• _REQUIREMENT_
Your answer must consist of exactly the lines below, starting with the line with "A metal with" and going on through the line with "DFT results", and nothing else.

▽

Ca2Pd4Ge3 (Cmcm, No. 63); r²SCAN; net magnetic moment: 0.00 μB/atom
LiLaSb (P-6m2, No. 187); r²SCAN+rVV10; net magnetic moment: 0.30 μB/atom
W5SiB18 (P3m1, No. 156); r²SCAN; net magnetic moment: 0.00 μB/atom
Sc5Rh4Ag (P4/mmm, No. 123); r²SCAN; net magnetic moment: 0.00 μB/atom
Sc2SbTe (R-3m); r²SCAN; net magnetic moment: 0.00 μB/atom
Zn3AuGaS5 (P1, No. 1); r²SCAN; net magnetic moment: 0.00 μB/atom
Cs2Zn3S4 (Ibam, No. 72); r²SCAN; net magnetic moment: 0.00 μB/atom
Tl5Te3 (I4/mcm, No. 140); r²SCAN+rVV10; net magnetic moment: 0.00 μB/atom
ZrFe3 (P3m1); r²SCAN; net magnetic moment: 1.59 μB/atom
NaAg4F5 (I4/m, No. 87); r²SCAN; net magnetic moment: 0.00 μB/atom
Ti4Zn3Al (Pmmm, No. 47); r²SCAN+rVV10; net magnetic moment: 0.00 μB/atom
Zn8Al15RhO32 (R-3m); r²SCANh; net magnetic moment: 0.00 μB/atom
InSiS3 (P1, No. 1); r²SCAN+rVV10; net magnetic moment: 0.00 μB/atom
Hf2TiO6 (Pbcn, No. 60); r²SCAN+rVV10; net magnetic moment: 0.00 μB/atom
Ho3ScO6 (R-3, No. 148); HSE06 (remark: 4f moments left out); net magnetic moment: 0.00 μB/atom
tetragonal Tl-2201; r²SCAN; net magnetic moment: 0.00 μB/atom
CuMnVO4 (Cmcm, No. 63); r²SCAN; net magnetic moment: 0.00 μB/atom
CaZn2Te3 (Cc); r²SCAN+rVV10; net magnetic moment: 0.00 μB/atom
Ca16MnSn15O48 (P-1); r²SCANh (remark: the magnetic order is undecided); net magnetic moment: 0.04 μB/atom
HgNiO2 (R-3m, No. 166); r²SCAN; net magnetic moment: 0.00 μB/atom
ZnHfO3 (R-3c, No. 167); HSE06; net magnetic moment: 0.00 μB/atom
SrNiGa3 (I4mm, No. 107); r²SCAN; net magnetic moment: 0.00 μB/atom
ErBiTe3 (R3m, No. 160); r²SCAN+rVV10 (remark: 4f moments left out); net magnetic moment: 0.00 μB/atom
La3Mg2 (I4/mmm); optB86b-vdW; net magnetic moment: 0.00 μB/atom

First-principles data

| Compound | Space group | Method | Formation energy [eV/atom] |
|---|---|---|---|
| MgZrAu2Si2 | P-6m2, no. 187 | MACE-MPA-0 (machine-learned potential) | -0.52 |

First-principles data

Crystal, Space group, measured, Theory, Elastic-constant Debye temperature TD [K]
MgCd2HgSe4, I-42m, -, DFT (PBEsol), 178.8
Y4NS3, "Cmmm, orthorhombic", -, DFT (PBEsol), 458.4
TaPd, "P4/mmm, tetragonal", -, HSE06 hybrid DFT, 299.0
LaMnNbO6, "P312, trigonal", -, DFT (PBEsol), 447.1
Zr2PtRuSi2, "Pmn2_1, orthorhombic", -, DFT (PBEsol), 444.7
Mg2Y, "I4/mmm, tetragonal", -, DFT (PBEsol), 301.0
PbTiO3, "P2_1/m, monoclinic", "PbTiO3 (P4mm): Debye temperature = 337 K (polycrystal, calorimetric, specific heat)", r2SCAN meta-GGA, 306.8
PdSb2, "Pnnm, orthorhombic", -, WC, 221.9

Computed values

r²SCAN+SOC gives Hg substituting for Ga (site 2 of 2) in In3Ga2P4As (Cm) (1 in 6) a calculated widest band gap in the vicinity of the Fermi level of 0.960 eV and a calculated HOMO-LUMO gap of 0.000 eV.

HSE06+D3(BJ) gives a Bi-for-Se substitution (Bi_Se) (site 2 of 3) in α-As2Se3 (1/24 substitution) a calculated widest band gap in the vicinity of the Fermi level of 1.010 eV, a calculated HOMO-LUMO gap of 1.010 eV, a total spin moment ms of the cell of 1 Bohr magnetons and a largest atomic spin magnetic moment of 0.333 Bohr magnetons. Experiment gives undoped As2Se3 (P21/c) a band gap of 2.1 eV (crystalline).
First-principles data

According to MACE-MPA-0+D3(BJ) (machine-learned potential), H$_{2}$HgNCl (Pmma, #51) (+0.5% uniaxial strain along [010]) has a volume of 16 Å^3/atom.
According to DFT-r2SCAN, RuCoPbO$_{6}$ (P312, #149) (remark: without LO-TO splitting) has a maximum zone-center phonon frequency (no LO-TO splitting) of 634 cm⁻¹.
According to HSE12, MnV$_{2}$S$_{4}$ (P-1, #2) (on the lattice of MnCr2S4) has a maximum atom-resolved spin moment of 4.296 μB.
According to DFT-HSE06, Ti6Nb3NiPd2 (Cmmm) (+2.25% shear strain between [100] and [001]) has an electronic density of states near the Fermi level (within about 0.4 eV) of 0.744 states/eV per atom, a total energy per atom referenced to zero strain of 1.683 meV atom⁻¹ and a shear stress τ of 1.477 GPa.
According to vdW-DF, AuBi (Cmcm, #63) has a lowest ω$_{opt}$(Γ) (< 0 if imaginary) of 38.76 cm⁻¹.
According to PET-OMat-S+D3(BJ) (machine-learned potential), ScCuSSe (P3m1, #156) has a bulk modulus K of 88 GPa.
According to rVV10, IBrCl$_{2}$ (Cm, #8) has a unit cell dimension a of 8.768 Å, a unit-cell edge length b of 7.018 Å, a c lattice constant of 6.555 Å, a density ρ of 3.423 g cm⁻³, a nearest-neighbor distance averaged over all atoms of 2.450 Å and a mean I NN distance of 2.463 Å.
At the optB88-vdW level, HgSnN$_{2}$ (I-42d, #122) shows an isotropic shear modulus μ (Hill approximation) of 40.39 GPa, a Young's modulus E in the Hill approximation of 107.3 GPa, a C$_{11}$ of 136.3 GPa, a C$_{12}$ of 90.48 GPa, a C$_{13}$ of 88.80 GPa and a C$_{33}$ of 130.2 GPa.
According to CHGNet 0.3.0 (machine-learned potential), Pt$_{3}$Al (Pm-3m, #221) (+0.8% biaxial strain in the (110) plane) has a volume of 15 Å^3/atom.
At the PET-OMAD-S+D3(BJ) (machine-learned potential) level, TeS2 (P-3m1) (remark: doubtful: it relaxed to a cell whose proportions differ from the given one's by over 8%) shows a volume of 22 Å^3/atom.
At the DFT-HSE06 level, Ca$_{2}$Co$_{3}$Au (R-3m, #166) (+1% biaxial strain in the (10-10) plane) shows a computed E$_{gap}$ of 0.0 eV.
According to HSE06@PBE, CaMg2Sb2 (P-3m1) has a computed direct gap E$_{g}$,dir of 1.978 eV.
Simulation summary

Zr6FeSi2 [P-62m]; r2SCAN; mean Fe spin moment together with the spin it induces in its surroundings: 2.38 μB
Sr2RhIrO8 [P-1]; r2SCAN; mean Rh spin moment together with the spin it induces in its surroundings: 2 μB
Ni(NO3)2·2H2O [P2_1/c]; r²SCAN+U+rVV10; mean Ni spin moment together with the spin it induces in its surroundings: 2 μB
ThV2O6 [C2/m]; r²SCAN+U; mean V spin moment together with the spin it induces in its surroundings: 1 μB
La2Co2GaC [Immm]; r2SCAN (remark: With all its spins parallel, the crystal lies 14 meV per spin above this order in r2SCAN, which is far less than in the model. So its spins don't follow the model, and none of these values can be relied on); mean Co spin moment together with the spin it induces in its surroundings: 0.44 μB
MgGaCrS4 [Imma]; r2SCAN; mean Cr spin moment together with the spin it induces in its surroundings: 3 μB
NiCrO4 [Cmcm]; r²SCAN+U; mean Ni spin moment together with the spin it induces in its surroundings: 2 μB
Ba2Ag2NiO2Se2 [I4/mmm]; r2SCAN; mean Ni spin moment together with the spin it induces in its surroundings: 1.8 μB
EuIr4B4 [P4_2/n]; r²SCAN+U; mean Eu spin moment together with the spin it induces in its surroundings: 6.98 μB
inverse weberite MnVF5·2H2O; r²SCAN+U; mean Mn spin moment together with the spin it induces in its surroundings: 5 μB; mean V spin moment together with the spin it induces in its surroundings: 2 μB
MgNiCo2O6 [P-1]; r2SCAN; mean Ni spin moment together with the spin it induces in its surroundings: 1.58 μB; mean Co spin moment together with the spin it induces in its surroundings: 0.80 μB
Ba2Ta3WO12 [R-3m]; r²SCAN+U; mean W spin moment together with the spin it induces in its surroundings: 1 μB
Sr3Cr2MoO9 [P-3m1]; r2SCAN; mean Cr spin moment together with the spin it induces in its surroundings: 2.84 μB
V6SnSi [Pm-3]; r2SCAN; mean V spin moment together with the spin it induces in its surroundings: 0.23 μB
NiIr2 [P-3m1]; r2SCAN; mean Ni spin moment together with the spin it induces in its surroundings: 0.69 μB
NaMgMoF6 [P-31c]; r²SCAN+U; mean Mo spin moment together with the spin it induces in its surroundings: 3 μB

First-principles data

Formula  Space group  System  Theory  Remark  Result
Ba2HgZnO4  P4/mmm  -  HSEsol  -  calculated minimum vertical band gap 2.285 eV
GeNi2Si  P21, No. 4  -  r2SCAN+rVV10  -  ΔHf -0.22 eV/atom
barium lead titanium oxide BaPbTi2O6  Pmm2, No. 25  -  DFT-r2SCAN  doubtful: it relaxed to a cell whose proportions differ from the given one's by over 8%  volume 12.9 Å^3/atom
scandium manganese aluminum carbide ScMn2AlC  P4/mmm, No. 123  spin polarisation off  DFT-PBEsol  -  N(E) within ~0.4 eV of EF 1.017 states/eV per atom; energy referenced to the solution from a ferromagnetic initial guess 87.72 meV per Mn atom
At the a calculation of effective masses (r²SCAN on HSE06's structure, without spin-orbit coupling) level, ordered Ge0.5Si0.5S2 (I-4) shows a splitting between the top two valence bands at the VBM of 0.55 eV.
According to a calculation of effective masses (r²SCAN on HSE06's structure, without spin-orbit coupling), SrCa3O4 (Pm-3m) has a splitting between the top two valence bands at the VBM of 0.00 eV.
At the a calculation of effective masses (r²SCAN on HSE06's structure, without spin-orbit coupling) level, InNbO3 (C2/m) shows a splitting between the top two valence bands at the VBM of 0.54 eV.
At the a calculation of effective masses (r²SCAN on HSE06's structure, without spin-orbit coupling) level, La4Ga6O15 (Ima2) shows a splitting between the top two valence bands at the VBM of 0.15 eV.
At the a calculation of effective masses (r²SCAN on HSE06's structure, without spin-orbit coupling) level, Li2ZnSiO4 (Pmn21) shows a splitting between the top two valence bands at the VBM of 0.36 eV.
At the r²SCAN level, CaGa4O7 (C2/c) shows a splitting between the top two valence bands at the VBM of 0.31 eV, a minimum energy spacing between the highest and second-highest valence bands near the band edge of 0.23 eV and a magnitude of the exchange splitting of the valence band edge of 0.00 eV.
At the a calculation of effective masses (r²SCAN on HSE06's structure, without spin-orbit coupling) level, NaScP2S6 (Fdd2) shows a splitting between the top two valence bands at the VBM of 0.20 eV.
According to a calculation of effective masses (r²SCAN on HSE06's structure, without spin-orbit coupling), Na3Mg2SbS6 (C2/m) has a splitting between the top two valence bands at the VBM of 0.38 eV.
crystal, space group, method, formation energy per atom [eV/atom]
LiHgVO4, "Cmcm, no. 63", r2SCAN+rVV10, -1.94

Calculated properties

Within LAK ΔSCF on r2SCAN geometries, the metal atom (of those within 4 Å) whose 1s level changes most at an O vacancy (charge +2) in a-Ga2O3 (remark: not checked against measurements; a learned potential made the glass; some sites aren't minima in HSE06; some sites include a lasting rearrangement of the glass) is found to have a 1-standard-deviation spread of the Ga 2p XPS chemical shift over the 16 sites at which that atom is gallium of 0.45 eV.
The nearest metal to an H on metal at an O vacancy holding one H (charge +1) in a-InGaZnO4 was studied in r2SCAN ΔSCF (remark: not checked against measurements; a learned potential made the glass; some sites include a lasting rearrangement of the glass), where its 1-standard-deviation spread of the Ga 2p XPS chemical shift over the 22 sites at which that atom is gallium equals 0.25 eV.
A metal with a share of the trapped electrons at interstitial H (charge -1; with two electrons trapped on metals) in amorphous Ga-Zn oxide (Ga:Zn = 2:1) was studied in r2SCAN ΔSCF (remark: not checked against measurements; a learned potential made the glass; most sites include a lasting rearrangement of the glass; most sites are probably less stable than at charge +1), where its 1-standard-deviation spread of the Ga 2p XPS chemical shift over the 7 sites at which that atom is gallium equals 0.23 eV.
The nearest metal to an H on metal at an O vacancy holding one H (charge +1) in indium gallium oxide (amorphous, 1 In per 1 Ga) was studied in HSE06 ΔSCF on r2SCAN geometries (remark: not checked against measurements; a learned potential made the glass; some sites include a lasting rearrangement of the glass), where its 1-standard-deviation spread of the Ga 2p XPS chemical shift over the 8 sites at which that atom is gallium equals 0.19 eV and its 1-standard-deviation spread of the In 3d XPS chemical shift over the 4 sites at which that atom is indium equals 0.22 eV.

DFT results

With r²SCAN, we obtain for ThOs2Ge2 (space group I4/mmm) a volume of 18 Å^3/atom. Calculations on MgZrO3 (space group R3c) with r²SCAN yield a mass density of 4.73 g/cc, a signed distance to the hull of all other phases (positive above) of 48 meV atom⁻¹ and a cohesive energy of 6.57 eV/atom. Calculations on a (11-20) slab of Sr6CdHf(BO3)6 (space group R-3) with r²SCAN (remark: about 1.6 eV more on a face of like energy) yield a semi-local DFT electron affinity (EA) of -0.45 eV and a semilocal ionisation potential IP = E_vac − E_V of 4.44 eV. Calculations on La3YCu28O48 (space group Fm-3) with r2SCAN+U (remark: the magnetic order is undecided) yield a net spin moment of 0.0 μ_B/atom. With r2SCAN+rVV10, we obtain for Fe4AlGe (space group C2/m) a site magnetic moment (max.) of 2.61 μB, a magnetization of 1.58 T, a magnitude of the spin polarisation of the Fermi-level density of states of 30 % and a lowest energy among non-FM spin configurations, referenced to FM of 89 meV per magnetic atom. Calculations on a neutral nitrogen-site vacancy (V_N) in Ca3PdN (space group Pnma) (N-rich conditions) with r²SCAN yield a defect formation enthalpy ΔH_f of 2.2 eV. Calculations on LiLa4AlO8 (space group Cmmm) with HSE06 yield a calculated band-gap energy of 3.7 eV. Calculations on Te3SeO8 (space group P-1) with G0W0@r2SCAN yield a calculated E_g^QP (G₀W₀) of 4.43 eV. With r2SCAN+rVV10, we obtain for the (1-11) surface of Ag3BiTe4 (space group P-1) a γ_surf of 0.4 J m-2. With HSE06, we obtain for CdBe2Se3 (space group Cmc21) a calculated band-gap energy of 3.4 eV. With r²SCAN, we obtain for a neutral tellurium-site vacancy (V_Te) in In2GeTe (space group I-42d) (Te-rich conditions) a defect formation enthalpy ΔH_f of 2.9 eV. When RbNaS (P4/nmm) is measured, the volume is 27.78 Å³/atom (diffraction). With r²SCAN, we obtain for RbNaS (space group P4/nmm) a volume of 28 Å^3/atom. Calculations on a (12-32) slab of Sm2Rh3Zn (space group R-3m) with r²SCAN yield a γ_surf of 1.6 J m-2. With r2SCAN+rVV10, we obtain for a (110) slab of Hg8Cd3VTe12 (space group P1) a γ_surf of 0.3 J m-2. Calculations on Th5C4 (space group R-3m) with r²SCAN yield an E_form of -0.4 eV/atom. With r²SCAN, we obtain for a (114) slab of ZrCu2Si2 (space group I4/mmm) a γ_surf of 1.5 J m-2.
Computed values

ThGe (space group Fm-3m), (100) surface
functional: r2SCAN+rVV10
surface energy: 1.11 J/m2

YAsO3 (space group P21/c, No. 14)
functional: HSE
calculated least direct gap: 3.94 eV

CsAu(IO3)4 (space group I-4)
functional: HSE
calculated least direct gap: 3.39 eV
measured: CsAu(IO3)4 (C2): band gap 2.6 eV

AlCdCl4 (space group P-1, No. 2)
functional: HSE06+D3
calculated least direct gap: 4.11 eV
density: 2.91 g/cm³
energy above competing phases: 27 meV/atom

NaSrMgAg (space group P4/nmm)
functional: GGA-PBEsol
formation energy: -0.16 eV/atom

ZrGe2N4 (space group R-3m, No. 166)
functional: r2SCAN+rVV10
volume: 12.0 Å³/atom

⅔ CF3 + ⅓ As on Ge(111) at +0.5% strain
functional: GGA-PBEsol
grafting energy: 0.478 eV per site

Ru2DySi2 (space group I4/mmm, No. 139)
functional: r²SCAN
density: 8.49 g/cm³
energy above competing phases: -172 meV/atom
states at Fermi level: 0.42 per eV per atom

Rh3Ga3Ge4 (space group I-42m)
functional: r²SCAN
volume: 16.3 Å³/atom

Ga2CuTi (space group P4/mmm, No. 123)
functional: GGA-PBE
volume: 14.7 Å³/atom

CoCuGa3 (space group P-3m1), (11-20) surface
functional: RPBE
adsorption energy of CO by RPBE: -1.56 eV

InHfB (space group P-3m1, No. 164)
functional: r²SCAN
density: 10.32 g/cm³
cohesive energy: 5.56 eV/atom
states at Fermi level: 0.469 per eV per atom

Ir8Co15B6 (space group Fm-3m, No. 225)
functional: r²SCAN
density: 12.95 g/cm³
energy above competing phases: 54 meV/atom
cohesive energy: 5.76 eV/atom
states at Fermi level: 0.69 per eV per atom

Y5Sn3 (space group P63/mcm), no spin
functional: r²SCAN
formation energy: -0.87 eV/atom
measured: Y5Sn3 (P63/mcm): formation enthalpy -582.4 kJ/mol, or -0.7545 eV/atom (calorimetry)

RhTi2Mg (space group P4/nmm, No. 129)
functional: r²SCAN
magnetic moment: 0.00 μB/atom

PbFCl-type LaOCl
functional: r²SCAN
formation energy: -3.51 eV/atom
measured: formation enthalpy -1018.8 kJ/mol (tetragonal, 298 K)

CdPd2Y5 (space group I4/mcm, No. 140)
functional: r²SCAN
magnetic moment: 0.09 μB/atom

HfSeS(1 0 0) (space group F-43m, No. 216)
functional: r2SCAN+rVV10
surface energy: 0.68 J/m2

Ag2SiSe3 (space group Cmc21, No. 36)
functional: HSE
calculated band gap: 1.48 eV

cubic PbF2
functional: r²SCAN
bulk modulus: 77 GPa
measured: bulk modulus 60.17 GPa (fluorite, 298 K, adiabatic, from single-crystal elastic constants, resonance)

Ta2La3N6 (space group I4/mmm, No. 139)
functional: r²SCAN
formation energy: -1.64 eV/atom

ZnCdSe2-on-GaInAs2 stack (GaInAs2 strain +0%, cation-first sequence)
functional: VASP (PBE)
remark: positive if it keeps its carrier in the second material
valence band offset: 0.970 eV
conduction band offset: -0.0428 eV

MoSi2 (space group Fddd, No. 70)
functional: r²SCAN
formation energy: -0.38 eV/atom
measured: MoSi2 (I4/mmm): formation enthalpy -132 kJ/mol (298 K, Knudsen effusion)

WAg2S4 (space group I-42m, No. 121)
functional: r2SCAN+rVV10
density: 5.23 g/cm³
energy above competing phases: 106 meV/atom
cohesive energy: 4.19 eV/atom

UTl3KO5 (space group P21/m, No. 11)
functional: r²SCAN
formation energy: -1.98 eV/atom

double perovskite BiNaCs2Cl6
functional: vdW-DF3-opt2
volume: 31.3 Å³/atom
measured: volume 31.87 Å³/atom (298 K, diffraction)

La3Ni4Ge2Si2 (space group I4/mmm)
functional: r2SCAN+rVV10
magnetic moment: 0.00 μB/atom

L12 Al3Zr (space group Pm-3m, No. 221)
functional: r²SCAN
volume: 17.0 Å³/atom
measured: Al3Zr (I4/mmm): volume 17.34 Å³/atom (diffraction)

TaOBr2 (space group C2/m, No. 12)
functional: HSE06+D3
magnetic moment: 0.00 μB/atom

beryllium-doped GaAs with a dopant concentration of 10^15.5 cm⁻³, grown at 600 °C and anion share 0.5
functional: our DFT code (r2SCAN)
log10 of the holes per cm³: 15.50
supersaturation: -1.44 eV

SrBa3O4 (space group Pm-3m, No. 221)
functional: the study of doping limits (r2SCAN, against HSE06's band edges)
n-type doping limit below the conduction-band bottom: 0.41 eV

Ta2CS (space group P63/mmc, No. 194)
functional: r2SCAN+rVV10
calculated band gap: 0.00 eV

Calculated properties

Compound	Space group	Functional	Remark	Result
Co$_{2}$FeSn$_{3}$	Cmmm	DFT (PBEsol)	not the ground state	D(E) averaged from about 0.2 eV below to about 0.2 eV above E$_{F}$ 1.020 states/eV per atom; spin polarisation of the electronic states near the Fermi level -60.73 %; maximum spin magnetic moment on a single atom 1.369 Bohr magnetons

△

• _RESULT OF THE EXERCISE_
A metal with a share of the trapped electrons at interstitial H (charge -1; with two electrons trapped on metals) in amorphous Ga-Zn oxide (Ga:Zn = 2:1) was studied in r2SCAN ΔSCF (remark: not checked against measurements; a learned potential made the glass; most sites include a lasting rearrangement of the glass; most sites are probably less stable than at charge +1), where its 1-standard-deviation spread of the Ga 2p XPS chemical shift over the 7 sites at which that atom is gallium equals 0.23 eV.
The nearest metal to an H on metal at an O vacancy holding one H (charge +1) in indium gallium oxide (amorphous, 1 In per 1 Ga) was studied in HSE06 ΔSCF on r2SCAN geometries (remark: not checked against measurements; a learned potential made the glass; some sites include a lasting rearrangement of the glass), where its 1-standard-deviation spread of the Ga 2p XPS chemical shift over the 8 sites at which that atom is gallium equals 0.19 eV and its 1-standard-deviation spread of the In 3d XPS chemical shift over the 4 sites at which that atom is indium equals 0.22 eV.

DFT results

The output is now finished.